Funding matters too. If you dismiss an apprentice without finishing their funded training programme, the levy or government funding implications need a separate conversation with your training provider. CITB grants and apprenticeship funding through GOV.UK both have their own rules on early termination. Read the small print before you act.
Mistake 5: Walking someone off site for gross misconduct
Gross misconduct is conduct so serious that it justifies dismissal without notice, even for a first offence. Theft, fighting, fraud, serious safety breaches, working under the influence. The list looks obvious until you are stood in a van depot at 7am trying to decide whether what you just heard counts.
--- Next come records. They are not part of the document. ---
Relaxed structures: Si/Si0.03125Ge0.96875 on Si0.6875Ge0.3125(001)

Each layer is strained to the substrate's lattice, and an alloy is one quasirandom cell.

Bulk Si0.03125Ge0.96875, strained in its (001) plane (Si0.03125Ge0.96875), relaxed in r2SCAN+rVV10:
{"group": "P-4m2", "cell": {"a": 7.778, "c": 11.495}, "sites": [["Ge", "1a", 0, 0, 0], ["Ge", "1c", 0.5, 0.5, 0.5], ["Ge", "1d", 0, 0, 0.5], ["Ge", "2g", 0, 0.5, 0.5001], ["Ge", "2g", 0, 0.5, 0], ["Ge", "4j", 0, 0.25, 0.8749], ["Ge", "4j", 0, 0.2506, 0.3745], ["Ge", "4k", 0.25, 0.5, 0.6251], ["Ge", "4k", 0.2535, 0.5, 0.123], ["Ge", "8l", 0.2505, 0.2506, 0.2495], ["Si", "1b", 0.5, 0.5, 0]]}

A superlattice of the two layers (46 Ge and 50 Si atoms), relaxed in r2SCAN:
96
Lattice="7.7782 0 0 0 7.7782 0 0 0 33.3805" pbc="T T T"
Si 0 0 0.689
Si 3.889 0 0.687
Si 0 3.889 0.687
Si 3.889 3.889 0.676
Si 1.945 0 2.024
Si 5.833 0 2.024
Si 1.947 3.889 2.02
Si 5.831 3.889 2.02
Si 1.945 1.945 3.366
Si 5.833 1.945 3.366
Si 1.945 5.833 3.366
Si 5.833 5.833 3.366
Si 0 1.945 4.71
Si 3.889 1.945 4.711
Si 0 5.833 4.71
Si 3.889 5.833 4.711
Si 0 0 6.054
Si 3.889 0 6.054
Si 0 3.889 6.054
Si 3.889 3.889 6.055
Si 1.945 0 7.399
Si 5.834 0 7.399
Si 1.945 3.889 7.398
Si 5.834 3.889 7.398
Si 1.945 1.945 8.743
Si 5.833 1.945 8.743
Si 1.945 5.833 8.743
Si 5.833 5.833 8.743
Si 0 1.945 10.086
Si 3.889 1.946 10.088
Si 0 5.833 10.086
Si 3.889 5.832 10.088
Si 0 0 11.428
Si 3.889 0 11.43
Si 0 3.889 11.431
Si 3.889 3.889 11.437
Si 1.944 0 12.772
Si 5.834 0 12.772
Si 1.941 3.889 12.78
Si 5.837 3.889 12.78
Si 1.94 1.94 14.121
Si 5.838 1.94 14.121
Si 1.94 5.838 14.121
Si 5.838 5.838 14.121
Si 3.889 1.943 15.448
Si 3.889 5.835 15.448
Si 0 1.92 15.47
Si 0 5.858 15.47
Si 0 0 16.835
Ge 3.889 0 16.834
Ge 0 3.889 16.834
Ge 3.889 3.889 16.832
Ge 1.917 0 18.254
Ge 5.862 0 18.254
Ge 1.945 3.889 18.279
Ge 5.833 3.889 18.279
Ge 1.941 1.939 19.711
Ge 5.837 1.939 19.711
Ge 1.941 5.839 19.711
Ge 5.837 5.839 19.711
Ge 0 1.944 21.157
Ge 3.889 1.941 21.152
Ge 0 5.834 21.157
Ge 3.889 5.837 21.152
Ge 0 0 22.598
Ge 3.889 0 22.599
Ge 0 3.889 22.598
Ge 3.889 3.889 22.599
Ge 1.944 0 24.039
Ge 5.834 0 24.039
Ge 1.94 3.889 24.045
Ge 5.838 3.889 24.045
Ge 1.94 1.941 25.485
Ge 5.839 1.941 25.485
Ge 1.939 5.837 25.485
Ge 5.839 5.837 25.485
Ge 0 1.917 26.941
Ge 3.889 1.944 26.918
Ge 3.889 5.834 26.918
Ge 0 5.861 26.941
Si 0 0 28.357
Ge 3.889 0 28.358
Ge 0 3.889 28.358
Ge 3.889 3.889 28.358
Ge 1.916 0 29.773
Ge 5.862 0 29.773
Ge 1.944 3.889 29.799
Ge 5.834 3.889 29.799
Ge 1.94 1.939 31.229
Ge 5.838 1.939 31.229
Ge 1.94 5.839 31.229
Ge 5.838 5.84 31.229
Ge 0 1.944 32.682
Ge 3.889 1.938 32.672
Ge 0 5.834 32.682
Ge 3.889 5.84 32.672
Relaxed structures: WMoS4

In a sheet of WMoS4, a fraction x of the S atoms was replaced by Te. Every composition used one cell of 6 atoms with 4 of these sites, and the atoms and the in-plane lattice relaxed.

A sheet of WMoTeS3, relaxed in PBE (GPAW):
6
Lattice="3.2698 0 0 0 5.6356 0 0 0 16.2532" pbc="T T F"
S 0 1.87 6.493
S 1.635 4.705 6.561
W 1.635 0.969 8.053
Mo 0 3.732 8.059
S 0 1.877 9.591
Te 1.635 4.696 10.002

A sheet of WMoTe2S2, relaxed in PBE (GPAW):
6
Lattice="3.3584 0 0 0 5.7481 0 0 0 16.3732" pbc="T T F"
Te 1.679 4.78 6.242
S 0 1.914 6.732
W 1.679 0.953 8.186
Mo 0 3.838 8.188
S 1.679 4.798 9.645
Te 0 1.921 10.128

A sheet of WMoTe3S, relaxed in PBE (GPAW):
6
Lattice="3.4486 0 0 0 5.9646 0 0 0 16.4931" pbc="T T F"
Te 1.724 4.978 6.332
S 0 1.977 6.727
W 1.724 1.051 8.173
Mo 0 3.922 8.176
Te 1.724 4.977 9.983
Te 0 1.986 10.088

Relaxed structures: Y2HfP3

One point defect at a time was put into Y2HfP3: Y vacancy; Hf-on-Y antisite; Hf vacancy. The perfect cell has 30 atoms. Its lattice was held, and the atoms relaxed.

A neutral Y vacancy in Y2HfP3 (I4/mmm), 30-atom cell, relaxed in r2SCAN:
{"group": "I4", "cell": {"a": 8.733, "c": 16.481}, "sites": [["Hf", "2a", 0, 0, 0.4003], ["Hf", "8c", 0.0982, 0.7052, 0.9031], ["P", "2a", 0, 0, 0.2446], ["P", "2a", 0, 0, 0.5609], ["P", "2a", 0, 0, 0.9041], ["P", "8c", 0.0991, 0.6995, 0.7396], ["P", "8c", 0.1, 0.7029, 0.0587], ["P", "8c", 0.1009, 0.6994, 0.3992], ["Y", "2a", 0, 0, 0.7343], ["Y", "8c", 0.0993, 0.7032, 0.231], ["Y", "8c", 0.1018, 0.6975, 0.5657]]}

A neutral Y vacancy in Y2HfP3 (I4/mmm), 30-atom cell, relaxed in PBEsol:
{"group": "I4", "cell": {"a": 8.627, "c": 16.289}, "sites": [["Hf", "2a", 0, 0, 0.4002], ["Hf", "8c", 0.0991, 0.7038, 0.9023], ["P", "2a", 0, 0, 0.2427], ["P", "2a", 0, 0, 0.5616], ["P", "2a", 0, 0, 0.9063], ["P", "8c", 0.099, 0.6995, 0.7391], ["P", "8c", 0.0993, 0.7072, 0.0591], ["P", "8c", 0.1001, 0.6994, 0.3992], ["Y", "2a", 0, 0, 0.7351], ["Y", "8c", 0.0995, 0.7029, 0.2311], ["Y", "8c", 0.0999, 0.6973, 0.566]]}

A neutral Hf-on-Y antisite in Y2HfP3 (I4/mmm), 30-atom cell, relaxed in r2SCAN:
{"group": "I4", "cell": {"a": 8.733, "c": 16.481}, "sites": [["Hf", "2a", 0, 0, 0.0664], ["Hf", "2a", 0, 0, 0.3982], ["Hf", "8c", 0.0982, 0.7025, 0.9], ["P", "2a", 0, 0, 0.2336], ["P", "2a", 0, 0, 0.5596], ["P", "2a", 0, 0, 0.9053], ["P", "8c", 0.0982, 0.7108, 0.0606], ["P", "8c", 0.0992, 0.6998, 0.4001], ["P", "8c", 0.0994, 0.6998, 0.7397], ["Y", "2a", 0, 0, 0.7353], ["Y", "8c", 0.096, 0.6982, 0.5671], ["Y", "8c", 0.0999, 0.7012, 0.2328]]}

A neutral Hf-on-Y antisite in Y2HfP3 (I4/mmm), 30-atom cell, relaxed in PBEsol:
{"group": "I4", "cell": {"a": 8.627, "c": 16.289}, "sites": [["Hf", "2a", 0, 0, 0.0672], ["Hf", "2a", 0, 0, 0.3981], ["Hf", "8c", 0.0995, 0.7012, 0.9], ["P", "2a", 0, 0, 0.2334], ["P", "2a", 0, 0, 0.5601], ["P", "2a", 0, 0, 0.9051], ["P", "8c", 0.0986, 0.7105, 0.061], ["P", "8c", 0.0994, 0.6997, 0.4], ["P", "8c", 0.0994, 0.6996, 0.7393], ["Y", "2a", 0, 0, 0.7351], ["Y", "8c", 0.0959, 0.698, 0.5673], ["Y", "8c", 0.1001, 0.7011, 0.2326]]}

A neutral Hf vacancy in Y2HfP3 (I4/mmm), 30-atom cell, relaxed in r2SCAN:
{"group": "I4/m", "cell": {"a": 8.733, "c": 16.481}, "sites": [["Hf", "8h", 0.1052, 0.6961, 0.5], ["P", "2b", 0, 0, 0.5], ["P", "4e", 0, 0, 0.1674], ["P", "8h", 0.1042, 0.6842, 0], ["P", "16i", 0.1006, 0.6991, 0.3397], ["Y", "4e", 0, 0, 0.3344], ["Y", "16i", 0.0988, 0.7035, 0.1657]]}

A neutral Hf vacancy in Y2HfP3 (I4/mmm), 30-atom cell, relaxed in PBEsol:
{"group": "I4/m", "cell": {"a": 8.627, "c": 16.289}, "sites": [["Hf", "8h", 0.1055, 0.6977, 0.5], ["P", "2b", 0, 0, 0.5], ["P", "4e", 0, 0, 0.1653], ["P", "8h", 0.1033, 0.6876, 0], ["P", "16i", 0.1004, 0.6993, 0.3392], ["Y", "4e", 0, 0, 0.3338], ["Y", "16i", 0.099, 0.7027, 0.1661]]}

Relaxed structures: NbWCN

In NbWCN, every W atom was replaced by Cr or Mo. Each began in the structure of NbWCN, and the atoms and the lattice relaxed within its symmetry.

NbWCN (P3m1), relaxed in PBE (GPAW):
{"group": "P3m1", "cell": {"a": 2.937, "c": 5.754}, "sites": [["C", "1b", "1/3", "2/3", 0.9879], ["N", "1b", "1/3", "2/3", 0.511], ["Nb", "1c", "2/3", "1/3", 0.249], ["W", "1c", "2/3", "1/3", 0.752]]}

NbCrCN (P3m1), relaxed in PBE (GPAW):
{"group": "P3m1", "cell": {"a": 2.854, "c": 5.519}, "sites": [["C", "1b", "1/3", "2/3", 0.9745], ["Cr", "1c", "2/3", "1/3", 0.7515], ["N", "1b", "1/3", "2/3", 0.5214], ["Nb", "1c", "2/3", "1/3", 0.2527]]}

The trap is this. "Without notice" does not mean "without process". You still owe the employee an investigation, a written statement of allegations, a meeting, and an appeal. The Code applies to gross misconduct dismissals just as much as to capability ones. Skip the process and a tribunal can find the dismissal unfair even if the underlying behaviour was as serious as you said.
I have watched a small heating firm dismiss a fitter on the spot after he refused a safety check, then end up paying out because nobody wrote anything down for three weeks. The fitter had genuinely refused the check. The tribunal still ruled unfair dismissal because no investigation was done, no meeting offered, no appeal heard. The behaviour was real. The process was not. Both have to be there.
What is changing in 2027 and why it matters now
The Employment Rights Act 2025 reshapes the landscape from 1 January 2027. Three changes will affect every trades employer.
First, the qualifying period for ordinary unfair dismissal drops from two years to six months. Any employee who has hit six months' service by 1 January 2027 is in scope from day one. That means the recruit you take on this summer will be inside the new protection by next January if they are still with you.
Second, the statutory cap on compensatory awards is removed. Tribunals will be free to award what they consider just. For a long-serving senior engineer on £45,000, that uplift is significant.
Third, the day-one rights expand further. Statutory sick pay becomes a day-one entitlement from 6 April 2026. Removing the lower earnings limit means a wider group of staff qualify from the moment they start. None of this is a reason to panic. It is a reason to clean up your processes now, before the law shifts, so the habits are already in place.
Using historical job data to spot dismissal risk early

Most trades businesses already collect more than enough data to spot performance issues months before they become dismissal conversations. The problem is the data sits in three different places and nobody is looking at it.
If you run a job management platform, your callback rate per engineer is the leading indicator that nobody tracks. A rising callback rate over six weeks is performance worth investigating, not ignoring. The same goes for first-time fix rates, average revenue per job, customer review scores, and the time gap between job complete and invoice sent. These are not HR metrics on paper. In practice they predict employment problems before the problems crystallise.
A simple monthly review pulled out of your FSM platform, your accounting tool, and your reviews dashboard gives you the early-warning system the ACAS Code expects. It also creates the evidence base if a capability conversation eventually becomes necessary. AI tools can summarise the trend lines automatically. The point is not the technology, it is the discipline of looking.
For deeper work on this, our guide to the field service engineer skills matrix covers how to build a structured competency record per engineer. Pair that with the five-day digital onboarding playbook so new starters know what good looks like from week one. The skills matrix, the onboarding record, and the dismissal evidence base are essentially the same document viewed from three angles.